We then proved that every triangulated graph (a graph with no induced cyclke of length at least four) is a clique or has a clique cutset. This allowed us to prove that every such graph contains a simplical vertex. Thus we can use an intelligent greedy algorithm to colour using $\omega(G)$ colours (colour a simplicial vertex last). Furthermore, ripping out a simplicial vertex and its neighbourhood shows that the clique cover number and the maximum stable set size are equal. I.e. the complements of triangulated graphs are perfect.

We saw that Bipartite graphs are trivially perfect and their complements are perfect as an optimal olouring corresponds to a maximum matching.

We saw that Comparability graphs are perfect because we can colour a vertex with the length of the longest path into it. Their complements are perfect by Dilworth's theorem.

These examples motivated two conjecture of Berge:

The WPGC: $G$ is perfect precisely if its complement is.

The SPGC: $G$ is perfect precisely if neither $G$ nor $\overline(G)$ contains an induced odd cycle of length at least five.

The first of these conjectures was proved by Lovasz in 1972. The second by Chudnovsky, Robertson, Seymour, and Thomas in 2004. We gave the proof of the first using the replication lemma and the fact stated just before it. The two book chapters handed out in class contain all this material.

Lecture 12: We discuseed clique trees and clique separable graphs. See: this article

Lecture 13: We discussed decomposing comparability graphs using homogeneous sets. The assignment writeup and a handout from Golumbic's book cover this topic. We introduced the notions of skew cutsets and star cutsets. (Then in Lecture 16) We proved that minimal imperfect graphs cannot contain star cutsets or even pairs. We saw that if we contract an even pair in a graph then we get a graph with the same clique number and chromatic number and discussed how we could use this to develop fast algorithms for optimizing in perfect graphs. The even pair material is covered in Sections 4.1 and 4.2 of the perfect graph book. Ask Louigi ir email me if you don't have notes for the star cutset proof. I also covered some unexamined material on the proof of the SPGC and gave out a handout on it.

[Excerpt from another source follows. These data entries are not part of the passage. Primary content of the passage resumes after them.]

Task: estimate the optB88-vdW result for Be3N2 in P63/mmc, No. 194 (+3% biaxial strain parallel to (0001)).
Answer: hole conductivity effective mass (directional harmonic mean) 0.806 m0, elastic strain energy 20.10 meV atom⁻¹ and average in-plane stress (σxx + σyy)/2 (tensile > 0) 14.88 GPa

Task: estimate the LDA+SOC result for AlPGeS in P3m1, No. 156 (cell parameters taken from AlPSiS).
Answer: hole conductivity effective mass (directional harmonic mean) 0.453 m0

Task: estimate the HSE06 hybrid DFT result for La2Zr2O7 in Fd-3m, No. 227 (+1.2% biaxial strain parallel to (111)) (remark: doubtful).
Answer: hole conductivity effective mass (directional harmonic mean) 0.798 m0

Task: estimate the HLE17 result for Hf3S5Se in Cm (+2.25% shear strain between [010] and [100]).
Answer: hole conductivity effective mass (directional harmonic mean) 0.410 m0

Q: What does DFT (PBEsol) give for La2FeRhO6 in R-3 (remark: doubtful)?
A: The hole conductivity effective mass (directional harmonic mean) is 0.986 m0.

Q: What does DFT (PBEsol) give for AgYS2O8 in C2/m, No. 12 (remark: doubtful)?
A: The hole conductivity effective mass (directional harmonic mean) is 2.946 m0.

Task: estimate the r2SCAN meta-GGA result for Al2Ga3N3As2 in C2, No. 5 (+1.5% biaxial strain parallel to (001)) (remark: doubtful).
Answer: hole conductivity effective mass (directional harmonic mean) 0.363 m0

Task: estimate the rev-vdW-DF2 result for ZnSn2O3 in P4mm, No. 99.
Answer: hole conductivity effective mass (directional harmonic mean) 0.850 m0

Q: What does r2SCAN+D3(BJ) give for N in P-1, No. 2 (+0.75% strain applied along the [010] axis) (remark: doubtful)?
A: The hole conductivity effective mass (directional harmonic mean) is 5.195 m0.

Q: What does DFT (PBEsol) give for Ga4AlAs3Sb2 in Imm2, No. 44 (remark: doubtful: the gap is so narrow that the bands may be inverted)?
A: The hole conductivity effective mass (directional harmonic mean) is 0.058 m0.

Task: estimate the vdW-DF-cx result for RbLiTeBr4Cl2 in C2, No. 5 (remark: doubtful).
Answer: hole conductivity effective mass (directional harmonic mean) 4.973 m0

Task: estimate the AM05 result for InAl2As2Sb in Cm, No. 8.
Answer: hole conductivity effective mass (directional harmonic mean) 0.140 m0

Q: What does DFT (PBEsol) give for InGaS3 in P61, No. 169 (pressurized to 1.5 GPa) (remark: doubtful: two programs disagree under PBEsol)?
A: The hole conductivity effective mass (directional harmonic mean) is 1.714 m0.

Q: What does GLLB-SC give for ZnTe in P6422, No. 181 (pressurized to 8 GPa)?
A: The hole conductivity effective mass (directional harmonic mean) is 0.295 m0.
Experiment gives ZnTe (zinc blende, F-43m) at ambient pressure a hole mass of 0.6 m_e (single value).

Q: What does DFT-LDA give for CTe2 in Pbcn, No. 60?
A: The hole conductivity effective mass (directional harmonic mean) is 0.479 m0.

Task: estimate the mTASK result for CdSiP2 in I-42d, No. 122 (-1.6% strain applied along the [110] axis).
Answer: hole conductivity effective mass (directional harmonic mean) 0.365 m0
In experiments on unstrained CdSiP2 (chalcopyrite, I-42d), the hole mass is 0.7 m_e.

Task: estimate the DFT-LDA result for scheelite-type PbWO4 in I41/a, No. 88 (uniaxially strained by +1% along [001], zero transverse strain).
Answer: hole conductivity effective mass (directional harmonic mean) 1.555 m0

Q: What does PBEsol+D3(BJ) give for tetragonal CHN (remark: doubtful)?
A: The hole conductivity effective mass (directional harmonic mean) is 3.169 m0.

Task: estimate the SCAN+rVV10 result for Ag4InGaB2S8 in C2, No. 5.
Answer: hole conductivity effective mass (directional harmonic mean) 0.929 m0

Task: estimate the r2SCAN meta-GGA result for BeCd2Te2Se in Cm.
Answer: hole conductivity effective mass (directional harmonic mean) 0.293 m0

Q: What does EV93 give for Cd3ZnSTe3 in R3m?
A: The hole conductivity effective mass (directional harmonic mean) is 0.268 m0 and the median energy of optical transitions is 4.769 eV.

Q: What does rSCAN give for BrI in Cmcm, No. 63?
A: The hole conductivity effective mass (directional harmonic mean) is 1.458 m0.

Q: What does r2SCAN meta-GGA give for Ba2SrCaTe4 in P2/m, No. 10?
A: The hole conductivity effective mass (directional harmonic mean) is 0.420 m0, the modulus of rigidity (Hill average) is 20.32 GPa, the VRH-averaged elastic modulus E is 50.76 GPa, the Voigt-Reuss-Hill Poisson ratio ν_VRH is 0.249 and the vL (polycrystal) is 3.559 km/s.

Task: estimate the rSCAN result for KAu2PSe4 in I222, No. 23.
Answer: hole conductivity effective mass (directional harmonic mean) 0.559 m0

Lectures 14-16 Tree Decompositions Need to know from handout: Chapter 8 except for the bit of Section 8.3 which proves that walls actually contain brambles of order h+2. Chapter 9 except for the bit on pathwidth, e.g from the paragraph on page 114 beginning In contrast to Lemma 9.28 The approximate Duality theorem from Chapter 10, but not Section 10.1. The first four pages of Chapter 13 and the first four pages of Chapter 14. You also need to know how to apply the Excluded Grid Minor Structure Theorem to obtain results on the Erdos-Posa property for the family of cycles.

Lectures 17-19: Graph Colouring via the probabilistic method Reference: Handouts from the book Graph Colouring via the probabilistic method. We first discussed applications of the First Moment Method and Chernoff bounds. We bound the clique size of a random graph using the first moment method. We also proved that a.a.s. every degree is within root n log n of n/2 and the union of the neighbourhood of any two vertices is within the same amount of 3n/4. We combined the latter result with an assignment problem to show that almost every graph is Hamiltonian. We used the former result to prove that Hajos's conjecture is false. We also proved a result on triangle-free graphs with high chromatic number. Finally we proved a weakining of Hadwiger's comjecture: If G has no K_l minor then it has a 100 l log l colouring. References are: Intro to Chapter 3 and section 3.2, Chapters 5 and 6. Next we discussed the Local Lemma and its application to Total Colouring, References are Chapters 4 and 7.